Decide whether each of these statements agrees with the programming assignment about a needle in a haystack. For each, reply yes or no and quote the deciding words of the assignment exactly.
(a) Students may collaborate on the assignment.
(b) ECS believes that the thief used the same passport number in all cases.
(c) The provided archive file should be decompressed before it is imported into Eclipse.

#### [Excerpted passage]
◇ ◇ ◇

Programming Assignment 06: Needle in a haystack
Estimated reading time: 10 minutes
Estimated time to complete: 60-120 minutes (plus debugging time)
Prerequisites: Assignment 05, Lab 04
Starter code: needle-in-a-haystack-student.zip
Collaboration: not permitted
Overview
The INTERPOL Elite Crime Squad (ECS) has a problem, and only COMPSCI 190D students can help them. (Too cheesy? Not my fault! A surplus of cheese is clearly one of America’s most pressing problems.) A criminal has been committing a series of high-profile robberies from famous museums around the world. The Mona Lisa has left the Louvre. The Stary Night nipped out of New York. The Babbage Difference Engine No. 2 moved out of Mountain View. You get the idea.
From the most expensive hotel in the area of each of the five thefts, ECS has acquired logs of all the names, phone numbers, and passport numbers of the guests that checked in and out around each theft. ECS has reason to believe that the thief may have used multiple pseudonyms and phones, but used the same passport number in all cases. Therefore, they think they can figure out the identity of the thief (or at least, narrow down the list of suspects) by carefully examining the logs. Unfortunately, most of the thefts occurred in busy metropolitan areas, and the logs are enormous, containing literally hundreds of entries. No mere human being possesses the ability to methodically work through such vast quantities of data, what with the siren calls of NetFlix and Pokémon Go and the like.
Your task is to write a program to sift through these logs and find the proverbial needle in the haystack. You’ll use an external libraries to help parse the logs. Then, you’ll use the appropriate data structure to quickly find the commonalities between the logs you’ve been provided.
We’ve provided a small set of unit tests to help with automated testing, though you might also want to write a class with a main
method for interactive testing. The Gradescope autograder includes a few more tests, but they exist primarily to verify you’re not gaming the autograder. If your code can pass the tests we’ve provided, it is likely correct.
Note that if you run into trouble with the Eclipse debugger mysteriously quitting during unit tests, it’s due to the timeout rule that we use to catch infinite loops:
@Rule
public Timeout globalTimeout = Timeout.seconds(10); // 10 seconds
Comment out the above two lines in all test files, and the debugger will no longer exit (and test cases will now get stuck in infinite loops).
Goals
- Translate written descriptions of behavior into code.
- Practice writing static methods.
- Practice writing a “record” class with associated constructor and instance methods.
- Practice representing state in a class.
- Practice interacting with the
Set
andList
abstractions. - Practice using external JARs.
- Test code using unit tests.
Downloading and importing the starter code
As in previous assignments, download and save (but do not decompress) the provided archive file containing the starter code. Then import it into Eclipse in the same way; you should end up with a needle-in-a-haystack-student
project in the “Project Explorer”.

◇ ◇ ◇

#### [Provided material]

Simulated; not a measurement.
{"formula": "MgHg2Cd2Te5", "space_group": "I-4m2", "property": "Seebeck coefficient against doping and temperature", "of": {"carriers": "electrons"}, "method": {"name": "Boltzmann equation at a constant relaxation time, on HSE06's bands with spin–orbit coupling, as our own script fitted them to its levels and r²SCAN's", "program": "The DFT code and BoltzTraP2 26.3.1", "known_error": "In our tests on 16 doped crystals with gaps under 1 eV in r²SCAN, it missed 66 measured coefficients by 20 μV/K in the median, and nine in ten by under 70."}, "notes": ["BoltzTraP2 interpolated the bands from 113 k-points that symmetry leaves distinct, and misses further points near the edges by about 1 meV.", "Each mass is that of one parabolic band with as many electrons and the same conductivity or Seebeck coefficient. Those are of the electrons alone, and count the undoped crystal's own among them.", "The values without an axis are for grains of all orientations side by side.", "While one sign of carrier conducts, the coefficient depends on how the relaxation time changes with energy, and not on its length. The second set of values has scattering in proportion to the density of states, which in doped crystals missed measurements by more, nearly always falling short, and sometimes had the wrong sign.", "The highest power factor is sought among the dopings of 10¹⁷ to 10²¹ per cm³ that give the coefficient the carriers' own sign, and leave the Fermi level within 0.5 eV of the gap.", "Doping only moves the Fermi level in the static crystal's bands, which is crude at 10²¹ per cm³. Phonon drag and polarons are left out, and whether the crystal can be so doped or so heated isn't calculated.", "The remaining notes are on the crystal's structure and ground state.", "The ground state's two gaps alone don't show whether spin–orbit coupling has inverted the bands.", "Without spin–orbit coupling, a narrow gap in r²SCAN+rVV10 of a compound of Sb, Te, Hg or Tl can be too wide as well as too narrow.", "With spin–orbit coupling a gap in r²SCAN+rVV10 is usually too narrow, unless the bands are inverted, so it needn't be nearer the real one than the gap without."], "caution": "Some of these results are doubtful; see the notes after them.", "structure": {"cell": {"a": 4.606, "c": 32.434}, "sites": [["Mg", "2a", 0, 0, 0], ["Hg", "4e", 0, 0, 0.1997], ["Cd", "4e", 0, 0, 0.401], ["Te", "2c", 0, 0.5, 0.25], ["Te", "4f", 0, 0.5, 0.0484], ["Te", "4f", 0, 0.5, 0.6491]], "relaxed_in": "r²SCAN+rVV10", "starting_structure": "a calculated one, made by putting other elements into a structure from the Materials Project or the Crystallography Open Database and relaxing it with the learned potential PET-OMat"}, "values": {"net_doping_per_cm3": [1e+18, 1e+19, 1e+20, 1e+21], "seebeck_coefficient_microvolt_per_K": {"300 K": [-183, -59, null, null], "600 K": [-273, -113, null, null], "900 K": [-328, -158, null, null]}, "seebeck_coefficient_with_scattering_by_density_of_states_microvolt_per_K": {"300 K": [-130, -23, null, null], "600 K": [-209, -55, null, null], "900 K": [-260, -87, null, null]}, "seebeck_coefficient_by_axis_microvolt_per_K": {"a": {"300 K": [-183, -60, null, null], "600 K": [-274, -114, null, null], "900 K": [-330, -161, null, null]}, "c": {"300 K": [-182, -58, null, null], "600 K": [-272, -110, null, null], "900 K": [-325, -150, null, null]}}, "conductivity_over_relaxation_time_1e18_per_ohm_m_s": {"300 K": [0.3, 2.4, null, null], "600 K": [0.27, 2.2, null, null], "900 K": [0.23, 2.0, null, null]}, "conductivity_over_relaxation_time_by_axis_1e18_per_ohm_m_s": {"a": {"300 K": [0.32, 2.5, null, null], "600 K": [0.28, 2.3, null, null], "900 K": [0.25, 2.1, null, null]}, "c": {"300 K": [0.28, 2.2, null, null], "600 K": [0.24, 2.0, null, null], "900 K": [0.21, 1.8, null, null]}}, "undoped_seebeck_coefficient_microvolt_per_K": {"600 K": -499, "900 K": -332}, "undoped_seebeck_coefficient_with_scattering_by_density_of_states_microvolt_per_K": {"600 K": -646, "900 K": -426}, "undoped_seebeck_coefficient_by_axis_microvolt_per_K": {"a": {"600 K": -460, "900 K": -298}, "c": {"600 K": -596, "900 K": -421}}, "undoped_conductivity_over_relaxation_time_1e18_per_ohm_m_s": {"600 K": 0.0016, "900 K": 0.035}, "undoped_conductivity_over_relaxation_time_by_axis_1e18_per_ohm_m_s": {"a": {"600 K": 0.0017, "900 K": 0.038}, "c": {"600 K": 0.0014, "900 K": 0.03}}, "undoped_carriers_of_each_sign_per_cm3": {"600 K": 5100000000000000.0, "900 K": 1.3e+17}, "fermi_level_above_the_conduction_band_bottom_eV": {"300 K": [0.03, 0.17, null, null], "600 K": [-0.02, 0.15, null, null], "900 K": [-0.1, 0.12, null, null]}, "conductivity_mass_in_electron_masses": {"300 K": [0.093, 0.12, null, null], "600 K": [0.11, 0.13, null, null], "900 K": [0.12, 0.14, null, null]}, "seebeck_mass_in_electron_masses": {"300 K": [0.082, 0.093, null, null], "600 K": [0.088, 0.097, null, null], "900 K": [0.095, 0.1, null, null]}, "highest_power_factor_over_relaxation_time_1e10_W_per_m_K2_s": {"300 K": 1.1, "600 K": 2.9, "900 K": 5.1}, "doping_at_that_power_factor_per_cm3": {"300 K": 2e+18, "600 K": 7e+18, "900 K": 1e+19}, "seebeck_coefficient_at_that_power_factor_microvolt_per_K": {"300 K": -133, "600 K": -137, "900 K": -143}, "gap_of_these_bands_eV": 0.77}, "ground_state": {"method": "r²SCAN+rVV10", "program": "dft", "energy_above_hull_meV_per_atom": 4, "magnetic_order": "none"}, "notes_on_the_results": {"notes": ["The bands are r²SCAN's, corrected by a fit to HSE06's own levels at 36 k-points. Near the edges the fit misses a point that is left out of it by about 2 meV, on average.", "The bands have a gap of 0.77 eV, against a gap of 0.46 eV in r²SCAN with spin–orbit coupling.", "Within 0.3 eV of their bottom, the conduction bands have minima at Γ (one valley).", "The undoped values hang on the gap, and the coefficient above all on the assumption that electrons and holes have the same relaxation time. At 600 K they hold only for a perfect crystal, since a real one's defects can outnumber so few carriers. At 300 K the gap is too wide for the sums to give them.", "A null Seebeck coefficient at one doping is where the Fermi level would lie over 0.5 eV beyond the gap, which wasn't calculated."]}, "run_times": {"this_property": ["r²SCAN single point, 2 runs (10 atoms): 11 s (25 k-points) and 16 s (128 k-points) on 4 vCPUs (Intel Xeon 6975P-C).", "r²SCAN single point with band energies (10 atoms, 81 k-points, bands at 53 k-points): 14 s on 16 vCPUs (Intel Xeon).", "r²SCAN single point with band energies (10 atoms, 81 k-points, bands at 3 k-points): 18 s on 4 vCPUs (Intel Xeon 6975P-C).", "r²SCAN+SOC single point with band energies, 5 runs (10 atoms, 81 k-points): from 26 s (bands at 6 k-points) to 62 s (bands at 57 k-points) on 16 vCPUs, summing to 3.6 min.", "Gaussian-process model of a hybrid's correction to the bands, 3 runs: 1 s each on 4 vCPUs (AMD EPYC), summing to 3 s.", "HSE06+SOC single point with band energies, 5 runs (10 atoms, 25 k-points, bands at 6 k-points, light settings): 2.7 to 4.4 min each on 32 vCPUs, summing to 19 min.", "BoltzTraP2, band interpolation and Boltzmann transport (10 atoms, 14 bands, 113 irreducible k-points): 5 s on 4 vCPUs (AMD EPYC).", "BoltzTraP2, band interpolation and search for valleys (10 atoms, 14 bands, 113 irreducible k-points): 5 s on 4 vCPUs (AMD EPYC).", "Together these used 11 vCPU-hours."]}}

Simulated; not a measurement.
{"formula": "Al2MoF9", "space_group": "P-3m1", "property": "infrared spectrum", "method": {"name": "r²SCAN+U (U = 2.7 eV on Mo), from the harmonic vibrations at Γ and the Born charges, with those charges from Berry phases, and with the electronic permittivity in HSE06", "program": "dft", "known_error": "In our tests of r²SCAN on 200 measured infrared and Raman lines of 41 crystals, half of the frequencies were within 1.6% and nine in ten within 7%, soft ones worst, but no intensity was compared with a measurement; none of those tests was on a magnet."}, "notes": ["In our tests HSE06's electronic permittivity was 5% below the measured one in MnO, and 7 to 25% below PBEsol+U's in four oxides.", "By symmetry, the optical modes are 3A1g + 4Eg, seen in Raman spectra alone; 5A2u + 7Eu, seen in infrared spectra alone; and 2A1u + A2g, seen in neither.", "Only a few kinds of bond are examined in naming a mode's motion, so it may also stretch others.", "The magnetic order has less symmetry than the atoms, and the modes are averaged over its domains, so any splitting that it causes is left out.", "The lines are at their harmonic, transverse frequencies. Stability away from Γ wasn't calculated. Intensities are areas, averaged over directions and for a mole of the formula as it's written. A relative one has the largest as 100, and is null where symmetry forbids the line. Brackets give the direction of the field that is absorbed. Only the main shares of the kinetic energy are given.", "The remaining notes are on the crystal's structure and ground state.", "The gap in r²SCAN+U may be too narrow, but a U on Mo or W can also open a gap in a crystal that is really a metal.", "r²SCAN+U can choose the wrong magnetic order, or give one to a crystal that really has none."], "structure": {"cell": {"a": 5.275, "c": 6.665}, "sites": [["Al", "2d", "1/3", "2/3", 0.3507], ["Mo", "1a", 0, 0, 0], ["F", "3f", 0.5, 0, 0.5], ["F", "6i", 0.1753, 0.8247, 0.1913]], "relaxed_in": "r²SCAN+U (U = 2.7 eV on Mo)", "starting_structure": "a calculated one, made by putting other elements into a structure from the Materials Project or the Crystallography Open Database and relaxing it with the learned potential PET-OMat"}, "values": {"infrared_active_lines": 12, "strongest_line_cm-1": 614, "its_intensity_km_per_mol": 2102, "total_intensity_km_per_mol": 4731, "highest_polar_longitudinal_frequency_cm-1": 768, "lines": [{"frequency_cm-1": 66, "symmetry": "Eu (⊥ c)", "relative_intensity": 0, "raman_active": false, "kinetic_energy": "F 99%"}, {"frequency_cm-1": 68, "symmetry": "A1u", "relative_intensity": null, "raman_active": false, "kinetic_energy": "F 100%"}, {"frequency_cm-1": 83, "symmetry": "A2g", "relative_intensity": null, "raman_active": false, "kinetic_energy": "F 100%"}, {"frequency_cm-1": 96, "symmetry": "Eg", "relative_intensity": null, "raman_active": true, "kinetic_energy": "F 98%"}, {"frequency_cm-1": 208, "symmetry": "Eu (⊥ c)", "relative_intensity": 0, "raman_active": false, "kinetic_energy": "F 95%"}, {"frequency_cm-1": 218, "symmetry": "A1u", "relative_intensity": null, "raman_active": false, "kinetic_energy": "F 100%"}, {"frequency_cm-1": 240, "symmetry": "Eu (⊥ c)", "relative_intensity": 16, "raman_active": false, "kinetic_energy": "F 54%, Mo 46%"}, {"frequency_cm-1": 255, "symmetry": "Eg", "relative_intensity": null, "raman_active": true, "kinetic_energy": "F 99%"}, {"frequency_cm-1": 267, "symmetry": "A1g", "relative_intensity": null, "raman_active": true, "kinetic_energy": "F 94%"}, {"frequency_cm-1": 269, "symmetry": "A2u (∥ c)", "relative_intensity": 13, "raman_active": false, "kinetic_energy": "F 54%, Mo 45%"}, {"frequency_cm-1": 317, "symmetry": "A2u (∥ c)", "relative_intensity": 3, "raman_active": false, "kinetic_energy": "F 92%"}, {"frequency_cm-1": 323, "symmetry": "Eu (⊥ c)", "relative_intensity": 1, "raman_active": false, "kinetic_energy": "F 97%"}, {"frequency_cm-1": 384, "symmetry": "Eu (⊥ c)", "relative_intensity": 28, "raman_active": false, "kinetic_energy": "Al 54%, F 37%"}, {"frequency_cm-1": 412, "symmetry": "A2u (∥ c)", "relative_intensity": 7, "raman_active": false, "kinetic_energy": "Al 48%, F 34%, Mo 18%"}, {"frequency_cm-1": 462, "symmetry": "Eg", "relative_intensity": null, "raman_active": true, "kinetic_energy": "Al 69%, F 31%"}, {"frequency_cm-1": 476, "symmetry": "A1g", "relative_intensity": null, "raman_active": true, "kinetic_energy": "Al 73%, F 27%"}, {"frequency_cm-1": 489, "symmetry": "Eu (⊥ c)", "relative_intensity": 2, "raman_active": false, "kinetic_energy": "F 87%", "motion": "stretches Al–F"}, {"frequency_cm-1": 602, "symmetry": "Eg", "relative_intensity": null, "raman_active": true, "kinetic_energy": "F 72%, Al 28%", "motion": "stretches Al–F"}, {"frequency_cm-1": 610, "symmetry": "A2u (∥ c)", "relative_intensity": 55, "raman_active": false, "kinetic_energy": "F 75%, Al 23%", "motion": "stretches Al–F"}, {"frequency_cm-1": 614, "symmetry": "Eu (⊥ c)", "relative_intensity": 100, "raman_active": false, "kinetic_energy": "F 77%, Al 21%", "motion": "stretches Al–F"}, {"frequency_cm-1": 704, "symmetry": "A2u (∥ c)", "relative_intensity": 0, "raman_active": false, "kinetic_energy": "F 92%", "motion": "stretches Al–F"}, {"frequency_cm-1": 751, "symmetry": "A1g", "relative_intensity": null, "raman_active": true, "kinetic_energy": "F 79%, Al 21%", "motion": "stretches Al–F"}]}, "ground_state": {"method": "r²SCAN+U", "program": "dft", "energy_above_hull_meV_per_atom": 32, "magnetic_order": "antiferromagnetic"}, "notes_on_the_results": {"notes": ["The Born charges, as means over directions and each element's atoms, are 3.22 for Al, 3.21 for Mo and −1.07 for F. A line's dipole needn't follow from the mean Born charges, since their principal values run from −2.11 to −0.58 for F."]}, "run_times": {"this_property": ["r²SCAN+U finite-difference Γ-point phonons with their ground state (24 atoms, 36 k-points, spin-polarised): 5.3 min on 16 vCPUs (Intel Xeon).", "r²SCAN+U single point with Berry-phase polarisation, 22 runs (24 atoms, 60 k-points, spin-polarised): 8 to 52 s each on 16 vCPUs, summing to 7.6 min.", "HSE06 single point (24 atoms, 12 k-points, spin-polarised): 31 s on 16 vCPUs (Intel Xeon).", "HSE06 DFPT permittivity and Born charges with their ground state (24 atoms, 12 k-points, further k-points of its own for the field's response, spin-polarised): 6.3 min on 32 vCPUs (Intel Xeon).", "Together these used 6.9 vCPU-hours."]}}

◇ ◇ ◇

#### [Exercise output]
(a) No: "Collaboration: not permitted"
(b) Yes: "ECS has reason to believe that the thief may have used multiple pseudonyms and phones, but used the same passport number in all cases."
(c) No: "download and save (but do not decompress) the provided archive file containing the starter code. Then import it into Eclipse in the same way"